The real motives behind the government's restructuring plan aren't hard to discern: for several years, the European Commission has been working on a directive that would halt government subsidies to member states' coal industries; in December, EU industry ministers agreed that the continent's coal industry will be allowed to receive state subsidies until 2018, but money-losing mines will have to close after that. Without state subsidies, much of Romania's coal industry is likely to prove uncompetitive, particularly that in the Jiu Valley region, once the industrial heartland of Romania. "The government is facing the problem of tens of thousands of coalminers marching on Bucharest if they close these mines and coal-fired plants, which have such high marginal costs of production they would be uncompetitive in Germany, so politicians think they can avoid the problem by creating these vertically integrated groups so that efficient assets will subsidise the inefficient ones from their profits," says Grecu.
But this is typically short-termist political thinking applied to a long-term structural problem. Rather than integrating all those assets, Candole argues the government needs to allow those inefficient power plants to fail, because no investor will likely want to buy them. If the government would agree to pay for an environmental clean-up of those sites, then investors might be persuaded to build new, modern power plants to replace the old ones. At the same time, those coal mines should also go through bankruptcy procedures, enabling their balance sheets to be cleaned up through the sale of assets. "Those coal mines are huge infrastructure companies with real estate, generation assets, transport, and they could be broken up and sold piece by piece," says Grecu.

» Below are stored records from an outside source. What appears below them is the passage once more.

DFT results

EuI₂ (europium diiodide) (space group Pnma, orthorhombic) was studied in DD-r2SCANH, where its calculated Eg equals 3.17 eV.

Computed values

- BiFeF6 in R-3: r2SCAN+U occupation n_6s per Bi atom 1.9, bismuth 6s band centre (filled states only, valence band top at zero) -7.13 eV, occupation n_6p per Bi atom 0.9, bismuth 6p band centre (filled states only, valence band top at zero) -4.20 eV, occupation n_3d per Fe atom 5.5, iron 3d band centre (filled states only, valence band top at zero) -5.76 eV
- NbMnIr2 in P4/mmm, no. 123: r2SCAN + spin-orbit coupling magnetocrystalline anisotropy energy per unit volume 5.93 MJ/m³, MCA energy 2.2 meV per magnetic atom
- ordered CrSe0.5S1.5 in P3m1, no. 156: HSE calculated band gap 0.63 eV
- Hf2Pd9Bi in P4/mmm: r²SCAN density of electronic states at ε_F 0.28 per eV per atom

Calculations on the reaction C2H4* → 2 CH2* on Ru(10-15) with harmonic transition-state theory on rev-vdW-DF2 (remark: this method missed its lab check on barriers) yield a log10 of the rate constant of the forward reaction in s⁻¹ at 200 °C of 2.4, a log10 of the rate constant of the forward reaction in s⁻¹ at 300 °C of 4.4, a log10 of the rate constant of the forward reaction in s⁻¹ at 400 °C of 5.8, a base-10 logarithm of the per-site reverse rate constant in s⁻¹ at 300 °C and unit coverages of 4.1 and a log10 of the reactive sticking probability at 300 °C of 0.0. Calculations on an O atom (neighbours Ga at 1.90 Å (which has 3 O), Zn at 1.95 Å (4 O), Zn at 2.02 Å (4 O), Zn at 2.04 Å (4 O); 2.84 Å from the defect) at an O vacancy (charge +1; the missing O was bonded to 1 Ga and 3 Zn; nearest metals Ga at 1.8 Å, Zn at 2.1 Å, Zn at 2.9 Å, Zn at 3.1 Å and Ga at 3.3 Å) in amorphous InGaZnO4 generated with a cooling rate of 3 K/ps with LAK on r²SCAN geometries (remark: not checked against measurements; a learned potential made the glass; it may ionize in a larger cell; this form is never the stable one in HSE06) yield an isotropic hyperfine interaction constant of the ¹⁷O nucleus of -68.4 MHz, a smallest-magnitude principal value of the ¹⁷O hyperfine tensor of -56.6 MHz, a principal ¹⁷O HFCC (middle in magnitude) of -56.9 MHz and a largest-magnitude ¹⁷O A-tensor principal component of -91.7 MHz. With transition-state theory on rev-vdW-DF2//r²SCAN+rVV10, we obtain for H2 adsorbed on a full inhibitor layer of benzotriazole (bound by benzotriazole + OH* → C6H4N3* + H2O; 2.1 per nm²) on amorphous SiO2 with 4.1 OH/nm² (1.45 nm² supercell) (remark: r2SCAN+rVV10 missed its lab check on layers' densities and losses; one patch of a glass that a learned potential made; the slab has a lower form) a lg(k_des/s⁻¹), molecular desorption, T = 150 °C of 12.3, a lg(k_des/s⁻¹), molecular desorption, T = 250 °C of 12.2, a lg(k_des/s⁻¹), molecular desorption, T = 350 °C of 12.2 and a lg(k_des/s⁻¹), molecular desorption, T = 450 °C of 12.2. Calculations on the gas-phase dissociation MoCp2(OMe)2⁺ → MoCp(OMe)2⁺ + Cp with ωB97M-V//ωB97X-D3(BJ) (remark: not checked against measurements) yield an energy change on dissociation at 0 K of 1.99 eV. Calculations on oxygen vacancy (V_O) in amorphous indium gallium zinc oxide with In:Ga:Zn = 3:1:1 (N = 168 atoms, sample 7) with DD-PBE0 + transition-state theory with r²SCAN prefactors (remark: a learned potential made the glass; not checked against measurements; the highest saddle's energy is only estimated; corrected for the glass's own relaxation) yield a defect diffusivity at 100 °C in charge state +2, as log10(D in cm²/s) of -13.0, a defect diffusivity at 200 °C in charge state +2, as log10(D in cm²/s) of -10.7, a defect diffusivity at 300 °C in charge state +2, as log10(D in cm²/s) of -9.1 and a defect diffusivity at 400 °C in charge state +2, as log10(D in cm²/s) of -8.1. With ωB97M-V without VV10//ωB97X-D3(BJ), we obtain for gaseous GaF3(py) (name: trifluoro(pyridine)gallium) a total dipole moment of 9.09 D. Calculations on adsorbed CH3CCH on Mo(111) with rev-vdW-DF2 (remark: this method missed its lab check) yield an adsorption energy E_ads (negative = bound) of -3.19 eV and a formation energy referenced to gas-phase CH4 and H2 of 1.64 eV. With binary-encounter-Bethe (BEB) theory on Hartree-Fock orbitals with an ωB97M-V threshold, we obtain for gaseous W(CO)2(PH3) (name: dicarbonyl(phosphine)tungsten) (remark: not checked against measurements; Hartree-Fock's electronic state may differ from DFT's) a 50 eV total electron ionisation (EI) cross-section of 16.8 Å², a 70 eV total electron ionisation (EI) cross-section of 17.5 Å², a 100 eV total electron ionisation (EI) cross-section of 16.9 Å², a 200 eV total electron ionisation (EI) cross-section of 13.3 Å², a 500 eV total electron ionisation (EI) cross-section of 7.83 Å² and a 1000 eV total electron ionisation (EI) cross-section of 4.75 Å². With harmonic transition-state theory on r²SCAN+rVV10//rev-vdW-DF2, we obtain for the dissociation step *CCHCHCCHCO → *CHCCHCHC + *CO on the (111) facet of Ir (remark: the same calculation in rev-vdW-DF2 missed its lab check on barriers) a log10 of the rate constant of the forward reaction in s⁻¹ at 200 °C of 7.8, a log10 of the rate constant of the forward reaction in s⁻¹ at 300 °C of 8.9, a log10 of the rate constant of the forward reaction in s⁻¹ at 400 °C of 9.6 and a base-10 logarithm of the per-site reverse rate constant in s⁻¹ at 300 °C and unit coverages of -0.8. Calculations on the band of the bend of NH bonded to three Al (the lower in wavenumber of 2 such; 2 modes per cell) at the reacting site before the step N-H* + HfCl4 → N-HfCl3* + HCl on AlN(10-10), with one NH2 on each top Al and one H on each top N (0.9 nm² cell) with HSE06-D3(BJ) (remark: not checked against measurements) yield an out-of-plane IR intensity per cell of 1.8 km/mol. With r2SCAN, we obtain for wurtzite GaN with 8.33% Gd on the cation sublattice (zero pressure, one Ga44Gd4N48 SQS, single-domain state) (remark: the same calculation in r2SCAN+rVV10 missed its lab check) a 33 component of the piezoelectric strain tensor d of 4.2 pm/V, a 31 component of the piezoelectric strain tensor d of -2.0 pm/V, a 15 component of the piezoelectric strain tensor d of -3.4 pm/V and an effective piezoelectric coefficient d33,f of a clamped film along c of 2.94 pm/V. With PBEsol on r²SCAN+rVV10 geometries, we obtain for a free-standing (001) film of 6 cation layers cut from tetragonal (P42/nmc) Hf0.5Zr0.5O2 (indexed on a 3.6 × 3.6 × 5.2 Å cell, Hf and Zr in alternate planes, in-plane lattice relaxed, with areas as cut, bare) (remark: not checked against measurements) a bulk energy difference ΔE, parent phase minus monoclinic (P21/c) phase of 106.7 meV per cation. With PBEsol on HSE06 geometries, we obtain for Ag_Si in Si (charge 0, spin 1/2, about Cs symmetry, nucleus: Si with 3 Si at 2.32 to 2.34 Å and 1 Ag at 2.45 Å, 4.0 Å from the atom with the most spin) (remark: not the lowest state that a search found; not HSE06's ground state; may be spin-contaminated; sensitive to the k-mesh) an atomic spin population (Voronoi partitioning) of 0.153 electrons. Calculations on tetrakis(dimethylamido)hafnium adsorbed on a full inhibitor layer of butyl(dimethylamino)dimethylsilane (bound by SiMe2(nBu)(NMe2) → SiC8H20N* + ½ H2; 2.0 per nm²) on clean W(110) surface (1.48 nm² supercell) with optB88-vdW//r²SCAN+rVV10 (remark: not checked against measurements) yield a ΔE_ads for the molecularly adsorbed state (negative = stable) of -1.21 eV. Calculations on Ta_W in free-standing monolayer 2H-WS2 with r²SCAN+rVV10 (remark: such values missed their lab check) yield a (0/-) level relative to the valence band maximum of 0.55 eV, a (0/-) level's depth below the conduction band minimum of 1.43 eV and an absolute (0/-1) transition level (vacuum level = 0) of -5.41 eV. With HSE06 on r²SCAN geometries, we obtain for ZnO in the P63mc structure containing 8.8×10²⁰ aluminum impurities per cubic centimeter on 2.08% of the zinc lattice positions (neutral dopants arranged periodically, fixed undoped r2SCAN cell, without spin-orbit interaction) (remark: not checked against measurements) a doped-to-undoped band velocity ratio at the Fermi surface, corrected for supercell band folding of 1.02, a fraction of spectral weight remaining in the unfolded band at the Fermi surface (FS) of 99 %, an Al-projected weight of the band at EF of 0.5 % and a contribution of the replaced host atom to the band at the Fermi surface before doping of 1.0 %. Calculations on Σ3 (112)[1-10] symmetric tilt grain boundary of CsCl-structured RuAl with substitutional Al on Ru sites (1.15 solute atoms/nm²) with r2SCAN (remark: not checked against measurements) yield a segregation energy at the most favorable site relative to the corresponding bulk RuAl site, negative if segregating of -0.64 eV. With rev-vdW-DF2 with spin-orbit coupling, we obtain for a 3-layer stack of MoSi2N4 in AbBcBbA BcCaCcB CaAbAaC stacking (sites lettered from the bottom, anions in capitals) (remark: not checked against measurements) an energy of the valence band top at the Gamma point measured from the vacuum level above of -5.296 eV, a VBM weight on layer 1 from the bottom of 89 %, a VBM weight on layer 2 from the bottom of 11 %, a VBM weight on layer 3 from the bottom of 0.00 %, a K-point conduction-band minimum (CBM) measured from the upper-surface vacuum level of -3.836 eV and a layer 1 character of the conduction-band minimum (bottom layer = 1) of 0.00 %. With ωB97M-V//ωB97X-D3(BJ), we obtain for the breakup of the free Te(NCO)2⁻ ion into separated Te(NCO) and NCO⁻ fragments (remark: not checked against measurements) an energy change on dissociation at 0 K of 1.59 eV. Calculations on one Ga atom on a free-standing 1H-WSe2 sheet with an isolated W vacancy with r²SCAN+rVV10 (remark: this method missed its lab check) yield an E_bind at the most favourable binding site, free-atom reference, positive when bound of 4.96 eV, an energy relative to bulk Ga at its deepest site of -1.93 eV and an energy relative to an adatom on the pristine sheet at its deepest site of -4.11 eV. Calculations on interstitial O in a non-crystalline In-Ga-Zn mixed oxide (In:Ga:Zn = 1:1:2 by moles of metal) (at a site where it rests at charge 0 as a peroxide ion, with O bonded to Ga at 2.14 Å, Zn at 2.16 Å, In at 2.22 Å, and O bonded to Ga at 1.91 Å, Zn at 2.10 Å, Zn at 2.11 Å) with HSE06 (relaxed in HSE06) (remark: a learned potential made the glass; not checked against measurements, and a related check on crystals missed; one site in one model) yield a U_eff of -0.79 eV. Calculations on cleavage through a sheet of Cd on Cu sites in the (111) plane of Cu (Fm-3m) (4.52 Cd per nm² or 1 per 4 primitive cells of the plane, neutral cell, cut between atomic planes 2.06 Å apart) with r2SCAN (remark: not checked against measurements) yield a relaxed work of separation W_sep (both surfaces combined) of 2.35 J m-2. With r2SCAN, we obtain for an In atom (bonded to 5 O; 3.96 Å from the defect) at an O vacancy (charge +2; the missing O was bonded to 4 In; nearest metals In at 2.1 Å, In at 2.4 Å, In at 2.6 Å, In at 2.6 Å and Zn at 3.4 Å) in amorphous InGaZnO_x (In/Ga/Zn molar ratio 10/1/1) (remark: not checked against measurements; a learned potential made the glass; without the cell's charged background, about 0.2 eV higher per unit of positive charge; with the core hole its sign may differ) an initial-state In 1s core-level shift (CLS) from the mean In binding energy in the defect-free film of -0.14 eV and an initial-state In 1s core-level binding energy shift relative to the same atom in the defect-free structure of 0.04 eV. Calculations on randomly distributed Cu_Al substitutional defects in IrAl (Pm-3m) (concentration 12% on the aluminum sublattice, 6.1 per 100 sites overall) with LDA on PBEsol geometries yield a N(EF) of 0.17 states/(eV atom). With PBE0-D3(BJ), we obtain for the gas-phase reaction Ba(OMe)2 → Ba(OMe) + OMe (remark: not checked against measurements) a bond dissociation enthalpy at 298 K of 363.0 kJ mol⁻¹ and a ΔS_rxn at 298 K and 1 bar of 112 J/(mol K). Calculations on gas-phase ligand exchange between MoOF4 and Al(CH3)3 to form MoO(CH3)F3 and Al(CH3)2F with transition-state theory with Eckart tunneling on ωB97M-V//ωB97X-D3(BJ) (remark: not checked against measurements; overstated, as the saddle lies below the reactants) yield a log10 of the reaction efficiency k/k_coll at 100 °C in the high-pressure limit of 0.0, a log10 of the reaction efficiency k/k_coll at 200 °C in the high-pressure limit of -0.1, a log10 of the reaction efficiency k/k_coll at 300 °C in the high-pressure limit of -0.6 and a log10 of the reaction efficiency k/k_coll at 400 °C in the high-pressure limit of -1.2. Calculations on zinc blende GaN with Zn on 6.25% of the cation sites and compensating vacancies on 2.08% of the N sites (stress-free, one quasi-random Ga45Zn3N47 cell) with r²SCAN+rVV10 (remark: not checked against measurements) yield a relative energy (wurtzite phase = 0) of 1.4 meV per formula unit. Calculations on an In atom (bonded to 5 O; to 4 O without the defect; 3.80 Å from the defect) at an O vacancy holding two H (charge +2; as one H on metal and a hydroxyl; the missing O was bonded to 3 In; nearest metals In at 1.9 Å, In at 2.1 Å, In at 2.3 Å, In at 3.1 Å and Ga at 3.3 Å) in amorphous In-Ga-Zn oxide (In:Ga:Zn = 2:1:1) with LAK on r²SCAN geometries (remark: such values missed their lab check, which had only other elements; a learned potential made the glass) yield an indium-115 quadrupolar coupling C_Q of 130 MHz. With ωB97X-D3(BJ), we obtain for gaseous HfCp⁻ (triplet, anion of: (cyclopentadienyl)hafnium) (remark: more diffuse functions might bind the anion more) a Hirshfeld charge of the hafnium atom of -0.40 e, a Cp ligand charge (Hirshfeld) of -0.60 e, a net Hirshfeld spin population at the Hf site of 1.44 and a Hirshfeld α − β electron population of the cyclopentadienyl ligand of 0.56. Calculations on the reaction Cu(CH3CH(CH2)CH3)* + H* → Cu* + CH3CH(CH3)CH3* on Al-terminated θ-CuAl2(001) with rev-vdW-DF2 yield a Cu–C distance in the transition state, breaking bond of 2.10 Å, a C···H distance in the TS geometry (bond making) of 1.70 Å, an abs(ν_imag) at the TS, rigid slab of 1061 cm⁻¹, a net charge on the adsorbate at the saddle point (Bader partitioning) of -0.88 e and a ZPE(TS) − ZPE(reactant state) of 0.01 eV. With PBEsol, we obtain for monoclinic P21/c Hf0.5Zr0.5O2 with 9.38% cation-site Cd doping and 4.69% of O sites vacant for charge compensation (unstressed, disorder represented by a single Zr15Hf14Cd3O61 quasirandom cell) (remark: not checked against measurements) a shortest axis of the pseudocubic unit cell of 5.146 Å, an intermediate pseudocubic lattice parameter of 5.168 Å and a largest of the three pseudocubic cell lengths of 5.299 Å. With HSE06, we obtain for a Ga dangling bond (backed by three N) near the interface of SiO2 on GaN(1-100) (0.6 Å into the GaN from interface 1, Fermi level at the VBM of GaN, against H2 molecules) (remark: one site in one model; not checked against measurements) an E_form(q = +1) with respect to the H-passivated site of -1.80 eV, an E_form(q = 0) with respect to the H-passivated site of 1.05 eV and an E_form(q = -1) with respect to the H-passivated site of 4.79 eV.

On the other side, the profitable and efficient generators like Hidroelectrica should have controlling stakes sold on the stock exchange, not minority 15% stakes, to avoid a similar situation to what's happened in the Czech Republic, where a "pseudo-privatisation" of 30% of CEZ means the state still protects the state-controlled utility and ignores the alleged abuses of its dominant position.
The irony is that the Romanian power market was actually on the right track, albeit with some problems. It was moving in the right direction and the government had taken some steps that would make it function even better - for example, calling for the cancellation of dodgy long-term contracts to electricity trading firms and drawing up plans to increase interconnection capacity with neighbours such as Hungary and Serbia. The restructuring currently on the table will do nothing to take that process forward.